Still, despite the above, various actor groups do find it worthwhile to use the Fraser Institute’s mining survey to call for policy reforms. Governments could be influenced by the perceptions of domestic constituents, e.g., business organizations, opposition parties, non-governmental organizations, and international investors. In other words, the mining survey exerts pressure on the governments to compete in line with the values the IAI embodies. We could also note how the survey approach used by the Fraser Institute has inspired new research. One such example is Kulczycka et al. (2017), which in their assessment of the investment climate in the Polish mining industry however also does consider additional policy factors such as cooperations with research institutes as well as the qualifications and skills of the labor force.

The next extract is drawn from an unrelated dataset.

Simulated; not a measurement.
{"formula": "BaCaMoF7", "space_group": "P2_1/c", "property": "refractive index and optical absorption", "method": {"name": "r²SCAN+U by independent particles, moved to HSE06's gap, without excitons, local fields, phonons or spin–orbit coupling", "program": "dft", "known_error": "We have no test on magnets, and in our tests on 54 other crystals with direct gaps over 1.2 eV, it missed the refractive index measured below the gap by 3% on average."}, "notes": ["In a magnet one shift for all transitions is crude, and those within an ion's own shell, which colour many such crystals, are missing.", "The onsets share the error of HSE06's gap. In our one test on a magnet of a 4d or 5d metal HSE06's gap was about 2 eV wider than the measured one, and in 44 magnetic insulators of 3d metals it missed by 0.7 eV on average.", "The remaining notes are on the crystal's structure and ground state.", "The gap in r²SCAN+U may be too narrow, but a U on Mo or W can also open a gap in a crystal that is really a metal.", "r²SCAN+U can choose the wrong magnetic order, or give one to a crystal that really has none."], "caution": "Some of these results are doubtful; see the notes after them.", "values": {"refractive_index_at_long_wavelengths": 1.58, "electronic_permittivity": 2.49, "refractive_index_at_589_nm": 1.59, "refractive_index_at_589_nm_by_polarisation": {"at 32° from a": 1.58, "along b": 1.59, "at 33° from c": 1.6}, "birefringence_at_long_wavelengths": 0.016, "birefringence_at_589_nm": 0.017, "abbe_number": 65, "onset_of_direct_absorption_at_1_per_μm_eV": 6.76, "onset_above_band_gap_eV": 2.29, "onset_of_direct_absorption_at_10_per_μm_eV": 8.22, "direct_absorption_at_589_nm_per_μm": 0, "efficiency_of_an_ideal_solar_cell_0.5_μm_thick_by_direct_absorption_percent": 0.0}, "structure": {"cell": {"a": 5.709, "b": 10.952, "c": 9.654, "beta": 90.91}, "sites": [["Ba", "4e", 0.2264, 0.1512, 0.4772], ["Ca", "4e", 0.198, 0.5724, 0.3594], ["Mo", "4e", 0.3063, 0.6558, 0.704], ["F", "4e", 0.0053, 0.7432, 0.7758], ["F", "4e", 0.086, 0.5177, 0.1476], ["F", "4e", 0.1581, 0.508, 0.602], ["F", "4e", 0.2137, 0.7361, 0.519], ["F", "4e", 0.3869, 0.1067, 0.8908], ["F", "4e", 0.4139, 0.5577, 0.8746], ["F", "4e", 0.4891, 0.6928, 0.2749]], "relaxed_in": "r²SCAN+U (U = 2.7 eV on Mo)", "starting_structure": "a calculated one from the Alexandria database"}, "ground_state": {"method": "r²SCAN+U", "program": "dft", "energy_above_hull_meV_per_atom": 24, "magnetic_order": "ferromagnetic", "kind_of_order_is_decided_in_this_method": false}, "notes_on_the_results": {"notes": ["Every transition is moved down by 0.03 eV, which makes the least direct gap 4.93 eV, as in HSE06. The band gap in HSE06 is 4.47 eV, and without a phonon or the flip of a spin nothing is absorbed between the two.", "The transition across r²SCAN+U's least direct gap, at Γ, is forbidden or nearly so: its Kane energy 2|p|²/m is under 0.01 eV. The first transition at that point whose mean Kane energy is 1 eV or more lies 2.93 eV higher.", "Direct absorption that is under 1 per μm, but can still matter in a thick piece, begins at the least direct gap of 4.93 eV.", "Some polarisation reaches 1 per μm at 5.38 eV, but from 5.42 to 6.74 eV none does, and only at 6.85 eV do they all. The first polarisation lies along b and the last at 17° from a, 90° apart. In between, the strongest absorption falls back to 0.05 per μm, at 5.85 eV.", "Up to 12 eV, the mean ε₂, smoothed by 0.1 eV, has peaks of 2.7 at 8.9 eV and 3.4 at 10.7 eV.", "A weaker band lies below the main absorption, and the onset at 1 per μm may be either's.", "The remaining notes are on the crystal's structure and ground state.", "The magnetic order is undecided, since the lowest states are too close to rank with confidence."]}, "run_times": {"this_property": ["HSE06 single point with band energies (40 atoms, 8 k-points, bands at 5 k-points, spin-polarised): 78 s on 16 vCPUs (AMD EPYC).", "PBEsol+U single point (40 atoms, 4 k-points, spin-polarised): 22 s on 4 vCPUs (AMD EPYC).", "HSE06 single point (40 atoms, 8 k-points, spin-polarised): 57 s on 16 vCPUs (AMD EPYC).", "r²SCAN+U single point with independent-particle optics (40 atoms, 72 k-points, 36-point k-mesh for the optics, 358 bands, k·p interpolation between the k-points, spin-polarised): 1.7 min on 16 vCPUs (AMD EPYC).", "r²SCAN+U single point with independent-particle optics (40 atoms, 72 k-points, 1 k-point for the optics, 138 empty bands, spin-polarised): 2.1 min on 16 vCPUs (AMD EPYC).", "Together these used 99 vCPU-minutes."]}}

As noted above, it is easy to find examples where mining companies and industry organizations have used the launch of the Fraser Institute’s mining survey as an opportunity to point out what they consider to be weaknesses in existing policies. For instance, the Minerals Council of South Africa (2022) reported on the poor performance of South Africa in the 2021 mining survey and remarked that this result ought to serve as an “alarming wakeup call” for the country’s mineral policy, such as dealing with a substantial backlog of mining and exploration rights applications (Minerals Council South Africa 2022). Lasley (2023) reports on how the launch of the 2022 survey has been used by the mining industry to point out how the US Environmental Protection Agency has put in place discharge bans that will make it very difficult to develop a mine at the interesting Pebble copper deposit in Alaska.

While low rankings provide fuel for criticizing a country’s mineral policies, high rankings can instead be met with skepticism by the domestic mining industry cluster. One example was when the Chamber of Mines of Namibia questioned the relatively high PPI score for Namibia in the 2019 survey of the Fraser Institute,Footnote 12 this by pointing out the low response rate for the country (between 5 and 9 responses) (Ngatjheue 2020). It is also possible to find examples of government’s seizing the opportunity to praise already decided changes in policy, such as when the Mines Minister of Ontario commented on the launch of the 2022 survey and argued that the recently launched Building More Mines Act would help to further improve the mining reputation of this Canadian province (Dufour 2023).

Thus, far from undergoing scrutiny, the Fraser Institute’s mining ranking enjoys fairly uncritical reporting in business media, which appears to be happy to report upon the annual fluctuations in the ranking as an international popularity contest. Instead, media legitimizes the ranking and helps keep the relevant actors attentive; these could even have a vested interest in overlooking the methodological flaws and negative side effects of the survey. Furthermore, regardless of outcome (i.e., low or high scores, negative or positive trends over time), the launch of the survey provides an opportunity to support the own interest. The above implies therefore that the Fraser Institute sets in motion a political rankings game in which governments, mining companies and executives, and other organized groups find it useful to join.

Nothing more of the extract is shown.